## [TASK TO CARRY OUT]
In the passage about the Martha Stewart trial, list each thing that Tom is said to have "wrapped together" in four paragraphs.

PASSAGE TO READ Start Marker

TWO TERRIBLE CHOICES, |
Her posture is perfect: head high, shoulders squared, never slouching in her chair during even the most tedious hours of testimony. She never has a bad hair day. Yet the courtroom artists find Martha Stewart hard to draw. Her face, lively and beautiful on TV and in her magazine, emerges as taut and severe in their drawings. It isn’t a question of poor draftsmanship. On trial, with her freedom and fortune on the line, Martha Stewart looks like a different person. Today, Stewart’s top lawyer and the lead prosecutor will paint their opposing portraits of the media entrepreneur and her actions between her now-notorious sale of ImClone Systems Inc. stock on Dec. 27, 2001, and her interview with federal investigators the following April. Is Stewart the victim of a trophy-hunting U.S. Justice Department, or a shrewish multimillionaire who thinks the rules don’t apply to her? |
In four paragraphs, Tom wrapped together the business background of the alleged crime, the legal arguments and of course, the intriguing woman at the center of the story, seen not only through his eyes, but those of courtroom artists.

PASSAGE TO READ End Marker
MATERIAL SUPPLIED Start Marker

Calculated properties

compound; space group; case; theory; remark; result
ordered Ge₃.₅Si₁.₅C₂; #8; neutral V_{Ge} defect (site 5 of 7), 42-atom simulation cell; r²SCAN; -; density of states N(E) averaged over approximately EF ± 0.4 eV 0.156 states/eV per atom
Pt3Ag; P-6m2; Mg substituting for Ag, 1 in 9; PBEsol; -; density of states N(E) averaged over approximately EF ± 0.4 eV 1.085 states/eV per atom
CrB-type ScSi; Cmcm; Bi substituting for Sc, 7.14% Bi; WC; -; density of states N(E) averaged over approximately EF ± 0.4 eV 0.531 states/eV per atom
Mg₂RuSn; #194; neutral Sn_{Mg} defect, 32-atom simulation cell; PBEsol; doubtful: the average over energy may be far from the value at the Fermi level itself, and can even change the other way; density of states N(E) averaged over approximately EF ± 0.4 eV 0.567 states/eV per atom
Nb₃N₂; #167; neutral V_{N} defect, 40-atom simulation cell; HSE12s; -; density of states N(E) averaged over approximately EF ± 0.4 eV 0.358 states/eV per atom
TaMoN; #129; Sn_{Ta} defect, substituted fraction x = 1/8; TASK; -; density of states N(E) averaged over approximately EF ± 0.4 eV 0.268 states/eV per atom
Hf2Zr2S5Te3; -; Cl substituting for S (site 3 of 5) in a sheet, 1 in 15; r²SCAN; -; density of states N(E) averaged over approximately EF ± 0.4 eV 0.212 states/eV per atom
PtPd3Ga4; R3; -; r²SCAN+SOC; -; density of states N(E) averaged over approximately EF ± 0.4 eV 0.248 states/eV per atom
ordered Sn₀.₂₅Ge₀.₇₅; #166; Si_{Sn} defect, substituted fraction x = 1/8; HSE06; -; density of states N(E) averaged over approximately EF ± 0.4 eV 0.038 states/eV per atom
rubidium hexachlorotechnetate(IV); #225; Br_{Cl} defect, substituted fraction x = 1/24; vdW-DF2; -; density of states N(E) averaged over approximately EF ± 0.4 eV 0.879 states/eV per atom
Mo₂ReS₅Te; #8; Sb_{Te} defect, substituted fraction x = 1/4; HISS; -; density of states N(E) averaged over approximately EF ± 0.4 eV 0.123 states/eV per atom
Mg₂Ir₅B₂As; #127; Ga_{B} defect, substituted fraction x = 1/12; rev-vdW-DF2; -; density of states N(E) averaged over approximately EF ± 0.4 eV 0.311 states/eV per atom
Hf₂WAl₃; #166; Sn_{Al} defect, substituted fraction x = 1/12; PBEsol; -; density of states N(E) averaged over approximately EF ± 0.4 eV 0.619 states/eV per atom
Zr₂Ta₂MoC₅; #12; neutral Cᵢ defect, 30-atom simulation cell; HSE03; -; density of states N(E) averaged over approximately EF ± 0.4 eV 0.275 states/eV per atom
MgPd₆Zn₅; #65; neutral V_{Zn} defect (site 2 of 3), 36-atom simulation cell; HSE06; -; density of states N(E) averaged over approximately EF ± 0.4 eV 0.188 states/eV per atom
Ti₂IrGe₂; #12; Sb_{Ge} defect (4-fold site), substituted fraction x = 1/12; MS1; -; density of states N(E) averaged over approximately EF ± 0.4 eV 0.588 states/eV per atom
HfPd₃; #221; Ti_{Hf} defect, substituted fraction x = 1/8; PBEsol; doubtful: the average over energy may be far from the value at the Fermi level itself, and can even change the other way; density of states N(E) averaged over approximately EF ± 0.4 eV 0.381 states/eV per atom
Ti₂MnIr₂CoAl₂; #115; Zn_{Mn} defect, substituted fraction x = 1/4; r²SCAN; doubtful; "density of states N(E) averaged over approximately EF ± 0.4 eV 0.322 states/eV per atom; spin polarisation in the vicinity of the Fermi level 64.20 %; net spin magnetization integrated over the cell 0.905 μB; largest local spin magnetic moment μ_spin 3.453 μB"
MoB; C2/c; -; PBEsol; -; density of states N(E) averaged over approximately EF ± 0.4 eV 0.429 states/eV per atom
P-Ti₃AlC; -; O_{C} defect, substituted fraction x = 1/8; r²SCAN; -; density of states N(E) averaged over approximately EF ± 0.4 eV 0.738 states/eV per atom
tetragonal spinel nickel rhodite; -; -; r²SCAN; doubtful: the run may have ended in a false, metastable or unconverged electronic or spin state; "density of states N(E) averaged over approximately EF ± 0.4 eV 0.368 states/eV per atom; spin polarisation in the vicinity of the Fermi level -93.39 %"
ZnMnAsO; #129; neutral Oᵢ defect, 32-atom simulation cell; WC; -; "density of states N(E) averaged over approximately EF ± 0.4 eV 0.391 states/eV per atom; spin polarisation in the vicinity of the Fermi level 2.15 %; largest local spin magnetic moment μ_spin 4.152 μB"
TiPt₆Sn; #123; neutral Pt_{Sn} defect, 32-atom simulation cell; r²SCAN+D3(BJ)+SOC; -; density of states N(E) averaged over approximately EF ± 0.4 eV 0.554 states/eV per atom
Ta10Ge7; P-31m; -; optB88-vdW; -; density of states N(E) averaged over approximately EF ± 0.4 eV 0.466 states/eV per atom
In₃S₄; #2; -; HSE06; -; density of states N(E) averaged over approximately EF ± 0.4 eV 0.154 states/eV per atom
La₃Te₂S; #164; -; HSE06; -; density of states N(E) averaged over approximately EF ± 0.4 eV 0.516 states/eV per atom
Zr₃Ta₄C₇; #1; neutral V_{C} defect (site 3 of 7), 42-atom simulation cell; HSE06; -; density of states N(E) averaged over approximately EF ± 0.4 eV 0.204 states/eV per atom
Nb₂Ru₃Ni₃Al₄; #1; neutral V_{Al} defect (next to 5 Al, 1 Nb, 4 Ni and 4 Ru), 36-atom simulation cell; WC; -; density of states N(E) averaged over approximately EF ± 0.4 eV 0.537 states/eV per atom
PtPd₂Al; #69; neutral Al_{Pd} defect (12-fold site), 32-atom simulation cell; HSE06; -; density of states N(E) averaged over approximately EF ± 0.4 eV 0.316 states/eV per atom
LuAgSn; #189; Au_{Ag} defect, with 16.7% gold; optB86b-vdW; -; density of states N(E) averaged over approximately EF ± 0.4 eV 0.201 states/eV per atom
orthorhombic palladium monosilicide; -; Ge_{Si} defect, substituted fraction x = 1/16; r²SCAN; -; density of states N(E) averaged over approximately EF ± 0.4 eV 0.265 states/eV per atom
FeIr₃; #221; Au_{Fe} defect, substituted fraction x = 1/8; r²SCAN; -; "density of states N(E) averaged over approximately EF ± 0.4 eV 0.953 states/eV per atom; spin polarisation in the vicinity of the Fermi level 18.52 %; net spin magnetization integrated over the cell 26.26 μB; largest local spin magnetic moment μ_spin 3.309 μB"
Computed values

* Cd1 Se2 Zn1 (P3m1): r²SCAN hole effective mass (harmonic mean over directions) 0.321 m_0
* BaPbTi2O6 (Pm): GGA-PBEsol hole effective mass (harmonic mean over directions) 0.601 m_0
* BaPbZr2O6 (P4/mmm): LAK (remark: doubtful) hole effective mass (harmonic mean over directions) 1.582 m_0
* K1 O6 Sc1 Sn2 (Pmm2): r²SCAN (remark: doubtful) hole effective mass (harmonic mean over directions) 2.946 m_0
* Al1 As2 Ga2 Sb1 (Cm), (001)-plane biaxial strain: -2%: SCAN hole effective mass (harmonic mean over directions) 0.129 m_0
* B2NP (P-6m2), at 1 GPa: GFN1-xTB (tight binding) (remark: doubtful) hole effective mass (harmonic mean over directions) 0.206 m_0
* Ag1 K5 Se3 (P-62m): r2SCAN+rVV10 (remark: doubtful) hole effective mass (harmonic mean over directions) 4.143 m_0
* Mg1 O5 Ti1 Zr1 (Amm2), [100]–[010] shear strain: +3%: GGA-PBEsol hole effective mass (harmonic mean over directions) 3.179 m_0, E_strain 2.666 meV/atom, shear stress 2.300 GPa
* ScGaN2 (R-3m): mBJ hole effective mass (harmonic mean over directions) 0.786 m_0
* Ga5PAs4 (R3m): r²SCAN hole effective mass (harmonic mean over directions) 0.147 m_0
* Cd1 Pb1 S1 Se1 (P3m1), same cell size and shape as PbZnSSe: GLLB-SC hole effective mass (harmonic mean over directions) 0.395 m_0
* In1 Rb1 S2 (I-42d), at 4.5 gigapascals: GGA-PBE hole effective mass (harmonic mean over directions) 0.598 m_0
* Pb2HfTiO6 (R3m): PBE+U hole effective mass (harmonic mean over directions) 0.680 m_0, ΔE relative to Imm2 -0.55 meV/atom
* Cu2 Ga1 In1 O4 (P-3m1): PBE+D3 (remark: doubtful) hole effective mass (harmonic mean over directions) 3.140 m_0
* Pb8S3Se5 (Pm), +1.6% biaxial strain in the (001) plane: rev-vdW-DF2 hole effective mass (harmonic mean over directions) 0.157 m_0, E_strain 5.105 meV/atom, half-trace of the in-plane stress tensor (compression negative) 1.759 GPa
* CsCu2I3 (Cmcm): GGA-PBEsol hole effective mass (harmonic mean over directions) 1.082 m_0
* Cd1 Mn1 Se1 Te1 (R3m), ferromagnetic order: GGA-PBEsol hole effective mass (harmonic mean over directions) 0.128 m_0, maximum local spin moment 4.298 Bohr magnetons
* Cl2 N1 P1 Sn2, 2D slab: GGA-PBEsol hole effective mass (harmonic mean over directions) 0.251 m_0
* Au1 Mo2 O8 Sb1 (P2): GGA-PBEsol hole effective mass (harmonic mean over directions) 1.244 m_0
* NaBaZrBiO6 (F-43m), -1.2% biaxial strain in the (001) plane: GGA-PBE (remark: doubtful) hole effective mass (harmonic mean over directions) 1.464 m_0
* As1 Ba1 In1 (P3m1): RPBE hole effective mass (harmonic mean over directions) 0.253 m_0
* Bi1 Cu1 F4 (R-3m): LAK (remark: doubtful) hole effective mass (harmonic mean over directions) 6.952 m_0
* Cu1 Ga1 O8 W2 (C2/c), (100)-plane biaxial strain: +1%: GGA-PBEsol hole effective mass (harmonic mean over directions) 2.043 m_0, E_strain 1.623 meV/atom, half-trace of the in-plane stress tensor (compression negative) 2.684 GPa
* Al1 Cu2 O4 Sc1 (P312): GGA-PBE hole effective mass (harmonic mean over directions) 4.029 m_0
* Ge2 Pb1 Se4 Sn1 (Pm), (001)-plane biaxial strain: +2.25%: LDA hole effective mass (harmonic mean over directions) 0.439 m_0, E_strain 6.832 meV/atom, half-trace of the in-plane stress tensor (compression negative) 1.903 GPa
* As2 Pb1 S4 (Pnma): LDA hole effective mass (harmonic mean over directions) 0.810 m_0
* Hf1 O5 W1 (Pmn2_1): GGA-PBE (remark: doubtful) hole effective mass (harmonic mean over directions) 3.086 m_0
* SnGeN2 (Ima2), -1.5% biaxial strain in the (010) plane: GGA-PBE hole effective mass (harmonic mean over directions) 0.610 m_0, E_strain 4.912 meV/atom, half-trace of the in-plane stress tensor (compression negative) -3.596 GPa
* Ge1 Hf1 S8 Zr2 (C222): GGA-PBE (remark: doubtful) hole effective mass (harmonic mean over directions) 0.908 m_0
* O3 Sr1 Ti1 (Pm-3m), same cell size and shape as SrSnO3: r²SCAN (remark: doubtful) hole effective mass (harmonic mean over directions) 1.261 m_0
* Al1 In1 N2 (Pna2_1), -1% uniaxial strain parallel to [010]: GGA-PBE hole effective mass (harmonic mean over directions) 0.569 m_0, E_strain 0.916 meV/atom, axial stress under uniaxial loading (tensile positive) -2.163 GPa
* O5 W1 Zr1 (Pm), (001)-plane biaxial strain: +1%: GLLB-SC hole effective mass (harmonic mean over directions) 2.243 m_0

DFT results

CdPbTe2 in #187 was studied in rev-vdW-DF2, where its a equals 4.587 angstrom, its cell parameter along the c axis equals 18.31 angstrom, its ρ equals 5.722 g/cm3, its mean distance to the closest neighbouring atom equals 2.911 angstrom, its min. Te–1NN distance equals 2.770 angstrom and its distance from tellurium to the furthest atom in its first coordination sphere equals 3.059 angstrom. MoWS4 in C2/m (+1% biaxial strain in the (100) plane) was studied in PBE+D3(BJ), where its distance from sulfur to the furthest atom in its first coordination sphere equals 2.414 angstrom and its perpendicular strain ε⊥ along the (100) normal equals -0.321 %. FeMnTi2 in #123 (+1.5% (001) biaxial strain) was studied in LDA (VWN), where its net magnetic moment μ equals 0.10 μ_B/atom. V4BaNa2O12 in #123 was studied in PBE+U, where its net magnetic moment μ equals 0.00 μ_B/atom. Within DFT-PBEsol, wurtzite BN (remark: without LO-TO splitting) is found to have an ω_max(Γ) of 1117 1/cm. In experiments on BN (hexagonal, P63/mmc), the highest zone-centre phonon is 1370 cm⁻¹ (Lorentz oscillator parameters from literature infrared data). Cu2HfSc in #123 (+1% uniaxial deformation along [100], cell otherwise fixed) was studied in DFT-PBEsol (remark: without LO-TO splitting), where its ω_max(Γ) equals 217 1/cm. A sheet of HfZrS4 was studied in hybrid DFT (HSE06), where its calculated energy gap equals 1.93 eV. Within PBE+rVV10L, TaNbSSe3 in P3m1 (+3% biaxial strain in the (0001) plane, other dimensions held) (remark: doubtful) is found to have an electronic density of states near the Fermi level (within about 0.4 eV) of 0.701 states/eV per atom. Within DFT-PBEsol, a nanosheet of SnSe2 is found to have an average in-plane Young's modulus of the sheet of 61.18 N/m. Within DFT (LDA), a nanosheet of GaIn3Se3S (remark: doubtful) is found to have a valence band maximum below the vacuum level of 6.19 eV. cubic SrSnO3 in Pm-3m was studied in DFT (LDA) (remark: doubtful), where its hole eff. mass (directional harmonic avg.) equals 0.988 m0. beta-WB (under 5 GPa) was studied in DFT (r2SCAN), where its electronic density of states near the Fermi level (within about 0.2 eV) equals 0.365 states/eV per atom, its mean carrier speed at the Fermi energy equals 7.126 10⁵ m/s and its Tm equals 2864 K. When WB (β, orthorhombic, Cmcm) at ambient pressure is measured, the melting point is 2665 °C. In2GaSb3 in Imm2 (+0.8% uniaxial strain along [010]) was studied in DFT-PBEsol, where its average volume per atom equals 32.4 Å³/atom. tetragonal ZrO2 (+1.2% (001) biaxial strain) was studied in rigid-ion Morse (force field) (remark: doubtful), where its energy difference ΔE with respect to the unstrained lattice equals 7.198 meV atom⁻¹ and its avg. in-plane stress (+ = tension) equals 8.550 GPa. Within DFT-PBE, Ga9Ni2Ca in #191 is found to have a maximum spin magnetic moment on a single atom of 0.000 Bohr magnetons. Within SevenNet-0 (machine-learned potential), NiAgIn in P3m1 is found to have a softest optical mode frequency at q = 0 (negative if unstable) of 52.84 1/cm. Within GW (G0W0@PBE), ScGa2AlS6 in R3 is found to have a calculated minimum direct band gap of 2.220 eV. KBr in #225 (in the unit cell of KI) was studied in DFT-PBEsol, where its mean distance to the closest neighbouring atom equals 3.503 angstrom and its ⟨dNN⟩ (Br site, 6-fold coordination) equals 3.503 angstrom. Al2Ga2SiO8 in #8 (+1.5% (001) biaxial strain) was studied in MACE-MPA-0+D3(BJ) (machine-learned potential), where its energy difference ΔE with respect to the unstrained lattice equals 4.957 meV atom⁻¹ and its avg. in-plane stress (+ = tension) equals 5.167 GPa. GaIn2As3 in #186 (-1% (0001) biaxial strain) was studied in PBEsol+D3(BJ), where its average volume per atom equals 25.2 Å³/atom. Within rev-vdW-DF2, HfZrSe4 in C2/m (+0.5% biaxial strain in the (100) plane) is found to have an energy difference ΔE with respect to the unstrained lattice of 0.535 meV atom⁻¹ and an avg. in-plane stress (+ = tension) of 0.666 GPa. Within DFT-PBEsol, a nanosheet of HfSSe (in-plane εxx = εyy = +1.6%) (remark: doubtful) is found to have a valence band maximum below the vacuum level of 5.94 eV. LaYO3 in P3m1 was studied in WC, where its average volume per atom equals 14.7 Å³/atom. GaB2N2Sb in #8 was studied in PET-OMAD-S (machine-learned potential), where its compression modulus equals 58 GPa.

Simulation summary

At the PBEsol level, cubic NbCo2Pb (Fm-3m) (remark: without LO-TO splitting) shows a highest Γ-point phonon frequency of 173 1/cm. At the PBEsol level, monoclinic Ti6Si2BC (C2/m) (biaxially strained by -1% in the (001) plane) shows an atomic volume of 13.4 Å3/atom. At the PET-MAD-S 1.6 (machine-learned potential) level, rhombohedral MgCd3S2Se2 (R3m) shows an atomic volume of 20.9 Å3/atom. At the PBEsol level, orthorhombic Hf2NbIn (Cmcm) shows an incompressibility of 126 GPa. According to SCAN+rVV10, monoclinic Y6As5S (C2/m) (biaxially strained by +2% in the (001) plane) has a density of electronic states g(E) within roughly 0.4 eV on either side of the Fermi level of 0.168 states/eV per atom. According to PBEsol, orthorhombic InAl2Sb3 (Imm2) has an atomic volume of 31.0 Å3/atom. At the HSE06 level, palmierite-type strontium orthovanadate (biaxially strained by +2% in the (10-10) plane) shows a theoretical direct band gap of 5.517 eV, an elastic strain energy of 5.199 meV atom⁻¹ and a mean biaxial stress (tension positive) of 2.944 GPa. In experiments on unstrained Sr3V2O8 (rhombohedral, R-3m), the optical gap is 3.85 eV (fundamental absorption boundary, optical absorption). According to PBEsol, monoclinic lanthanum oxyorthosilicate (C2/c) (biaxially strained by -1.5% in the (001) plane) has a theoretical Eg of 4.04 eV. As measured, La2SiO5 (P21/c) has an optical gap of 4.94 eV (undoped, indirect Tauc plot, diffuse reflectance). According to HSE06, monoclinic Na2ScSbTe4 (P2/m) has a CBM effective mass of 0.19 m0. At the PET-OMAD-S (machine-learned potential) level, tetragonal MgCdSn2Sb4 (I-4) shows a modulus of rigidity (Hill average) of 20.09 GPa, a Hill Young's modulus EH of 52.26 GPa, an elastic constant C11 of 62.64 GPa, an elastic constant C12 of 35.45 GPa, an elastic constant C13 of 34.31 GPa and an elastic constant C33 of 59.40 GPa. According to PBEsol, tetragonal TiCo4Ir3 (I4/mmm) (at 9 GPa) has a density of electronic states g(E) within roughly 0.2 eV on either side of the Fermi level of 1.713 states/eV per atom, an electron spin polarization in an energy window around EF of -40.59 % and a maximum site-projected spin moment of 1.227 μB. At the LDA level, orthorhombic ZrSPo (Pnma) shows an atomic volume of 25.9 Å3/atom. According to BEEF-vdW, HoTeH (P-6m2) (remark: not the ground state) has a net magnetization of 1.25 μ_B/atom. At the OFR2 level, monoclinic MgTaO2 (C2/m) shows a density of electronic states g(E) within roughly 0.2 eV on either side of the Fermi level of 0.210 states/eV per atom and a Fermi velocity averaged over the Fermi surface of 6.887 10⁵ m/s. At the PBEsol level, rhombohedral CdTlSbS (R3m) shows a theoretical Eg of 0.00 eV. At the PBEsol level, A-type yttrium(III) oxide (P-3m1) shows an atomic volume of 13.3 Å3/atom. As measured, Y2O3 (Ia-3) has a volume of 14.89 Å³/atom (diffraction). According to r2SCAN, triclinic InGaB2As4 (P1) has a unit-cell parameter a of 7.653 Å, a b of 7.654 Å, a lattice parameter c of 8.292 Å, a density of 5.479 g cm⁻³, a mean nearest-neighbour (NN) spacing of 2.244 Å and a minimum distance from In to its nearest neighbors of 2.526 Å. At the MACE-MPA-0 (machine-learned potential) level, Ta12Os3Ru (I4/mmm) shows an atomic volume of 17.1 Å3/atom. According to PBEsol, SrRuS3 (Pnma) has an atomic volume of 19.1 Å3/atom. According to MACE-MPA-0 (machine-learned potential), orthorhombic CoCu4Al7 (Cmm2) has a lowest Γ-point phonon frequency excluding acoustic modes (imaginary reported as negative) of -68.61 1/cm. According to r2SCAN, GeSi2O6 (C222) (+1.6% biaxial strain in the (001) plane, other dimensions held) has a mean nearest-neighbour (NN) spacing of 1.634 Å, a minimum distance from Si to its nearest neighbors of 1.620 Å and a largest Si–ligand distance in the first coordination shell of 1.622 Å. According to DSH, tetragonal Rb2GeClBr5 (I4mm) (biaxially strained by +1.6% in the (001) plane) has a theoretical Eg of 3.70 eV. According to PBEsol, tetragonal La2MnPt3As4 (P-4m2) (ferromagnetic configuration) has a density of electronic states g(E) within roughly 0.4 eV on either side of the Fermi level of 0.507 states/eV per atom, an electron spin polarization in an energy window around EF of -33.07 % and a maximum site-projected spin moment of 3.381 μB. At the LDA level, rhombohedral La2NiVO6 (R-3) (at 3 GPa) shows a net magnetization of 0.10 μ_B/atom.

Simulation summary

Within PBEsol, the (110) surface of HfTi3Pd2 [P4mm] (6.6 Å film) is found to have a WF of 4.0 eV. a Pd7Ti3(100) slab [C2/m, #12] (20.6 Å film) was studied in r2SCAN+SOC (remark: doubtful: it includes the strain energy of another functional's geometry), where its γ_surf equals 2.0 J m-2. Within r2SCAN+D3(BJ)-ATM, Au substituting for Ga in α-Ga2O3 [R-3c] (25% Au) is found to have a net spin magnetic moment per cell of 2 μB and a largest local magnetic moment (spin contribution) of 0.892 μB. Within PBEsol, Fe3Ge [Fm-3m, #225] is found to have a net magnetization of 1.3 μB per atom. As measured, Fe3Ge (Fm-3m) has a saturation moment per atom of 1.323 μB (saturation magnetisation). an Al2Cu4Ni(010) slab [Cm, #8] (8.9 Å film) was studied in PBEsol, where its density of electronic states g(E) within roughly 0.2 eV on either side of the Fermi level equals 0.363 states/eV per atom. Within PBEsol, a WZ AlAs(11-20) slab (18.0 Å film) is found to have a γ_surf of 0.7 J m-2. Au substituting for Nb in 1T-NbS2 [P-3m1] (1 in 9) was studied in LDA, where its density of electronic states g(E) within roughly 0.4 eV on either side of the Fermi level equals 0.499 states/eV per atom. Within HISS, a Zn2CdMg2Se5(11-20) slab [R3m, #160] (6.2 Å film) is found to have a computed Eg of 3.3 eV. a SnInCu2Pd2(100) slab [I4mm, #107] (3.8 Å film) was studied in PBEsol+DMFT, where its long-time d-shell moment in the paramagnet (maximum over sites) equals 0.015 μB, its largest instantaneous d-shell magnetic moment equals 0.637 μB and its m*/m_band equals 1.008. Zr6C2N3O [C2/m, #12] was studied in BEEF-vdW (remark: doubtful: it includes the strain energy of another functional's geometry), where its formation energy equals -1.6 eV per atom. chalcopyrite GaCuSe2 was studied in HSE06, where its computed largest gap near EF equals 1.366 eV and its computed E_LUMO − E_HOMO equals 1.366 eV. Experimentally, it has a band gap of 1.66 eV (chalcopyrite). Niobium-site zirconium (Zr_Nb) in Mo6NbTaTi [Fmm2, #42] (1 in 4) was studied in PET-MAD-S 1.6 (machine-learned potential), where its substitution energy equals 0.5 eV. Al2PAs [Pca21, #29] was studied in r2SCAN, where its computed largest gap near EF equals 1.108 eV and its computed E_LUMO − E_HOMO equals 1.108 eV. Within PBEsol, a (010) surface slab of Mg2BN2Br (about 10 Å thick, with Al for the outermost B) is found to have an EA of 3.3 eV. Te substituting for Se in W3VS7Se [P3m1] (1 in 4) was studied in rVV10, where its density of electronic states g(E) within roughly 0.4 eV on either side of the Fermi level equals 0.183 states/eV per atom, its spin polarization around the Fermi energy equals -29.45 %, its net spin magnetic moment per cell equals 3.271 μB and its largest local magnetic moment (spin contribution) equals 0.754 μB. Within PET-OMAD-S (machine-learned potential), CdCaBaPAs [Cmc21, #36] is found to have an average volume per atom of 27 Å^3/atom. The (100) surface of VNi [P4/nmm] (8.8 Å film) was studied in PBEsol, where its WF equals 4.2 eV. SnSrO2 [Pmmn, #59] was studied in r2SCAN, where its average volume per atom equals 21 Å^3/atom. Within HSE06, the neutral lanthanum self-interstitial (La_i) in AgRuLa2C [P4/mmm, #123] (30-atom cell, from the pure elements) (remark: doubtful: it includes the strain energy of another functional's geometry) is found to have a formation enthalpy of 4.6 eV. Se substituting for Ir in IrO2 [Pa-3] (1 in 16) was studied in r2SCAN, where its unit-cell edge length a equals 4.889 Å, its doped-site bond distance d_avg, averaged over the 6 nearest neighbours equals 2.042 Å and its atomic volume change ΔΩ/Ω0 equals 0.530 %. HgNaRbF6 [P312, #149] was studied in PBEsol (remark: doubtful: the cell is unstable against strain in DFT), where its elastic constant C11 equals 15.86 GPa, its elastic constant C12 equals 36.09 GPa, its elastic constant C13 equals 14.68 GPa, its elastic constant C33 equals 22.11 GPa and its elastic constant C44 equals 10.31 GPa. Within PBEsol, VBa2S4 [I4/mmm, #139] is found to have an average volume per atom of 23 Å^3/atom. TiTe [P4/nmm, #129] was studied in rVV10, where its formation energy equals -0.6 eV per atom. Within r2SCAN, hafnium-site cadmium (Cd_Hf) in tetragonal perovskite HfSrO3 (1 in 6) is found to have a unit-cell edge length a of 5.750 Å, a c lattice constant of 8.319 Å, a doped-site bond distance d_avg, averaged over the 6 nearest neighbours of 2.185 Å and an atomic volume change ΔΩ/Ω0 of 1.238 %. Palladium-site gold (Au_Pd) in Pd2MgCaSi2 [P-3m1, #164] (1 in 18) was studied in r2SCAN, where its unit-cell edge length a equals 4.251 Å, its c lattice constant equals 6.983 Å, its doped-site bond distance d_avg, averaged over the 7 nearest neighbours equals 2.728 Å and its atomic volume change ΔΩ/Ω0 equals 0.263 %. A neutral vanadium antisite on the hafnium site (site 1 of 3) in TaHf3VS10 [P3m1, #156] (45-atom cell, from the pure elements) was studied in r2SCAN+D3(BJ), where its formation enthalpy equals 2.6 eV. In4CuPd [I422, #97] was studied in r2SCAN (remark: doubtful), where its density of electronic states g(E) within roughly 0.2 eV on either side of the Fermi level equals 0.371 states/eV per atom. Al4ZnGeN6 [Cm, #8] was studied in HISS, where its computed largest gap near EF equals 5.254 eV and its computed E_LUMO − E_HOMO equals 5.254 eV. Within PBEsol, the (100) surface of TaAsTe [Immm] (5.4 Å film) is found to have a WF of 4.5 eV. a PdTa3(100) slab [Cmmm, #65] (8.6 Å film) was studied in HSE06, where its computed Eg equals 0.0 eV. Within HSE03, the (100) surface of In5PAs2Sb2 [I-4m2] (4.4 Å film) is found to have an EA of 3.6 eV. Nb5Ta2 [R-3m, #166] was studied in HSE12s, where its density of electronic states g(E) within roughly 0.2 eV on either side of the Fermi level equals 1.194 states/eV per atom.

MATERIAL SUPPLIED End Marker

## [EXERCISE RESPONSE]
- the business background of the alleged crime
- the legal arguments
- the intriguing woman at the center of the story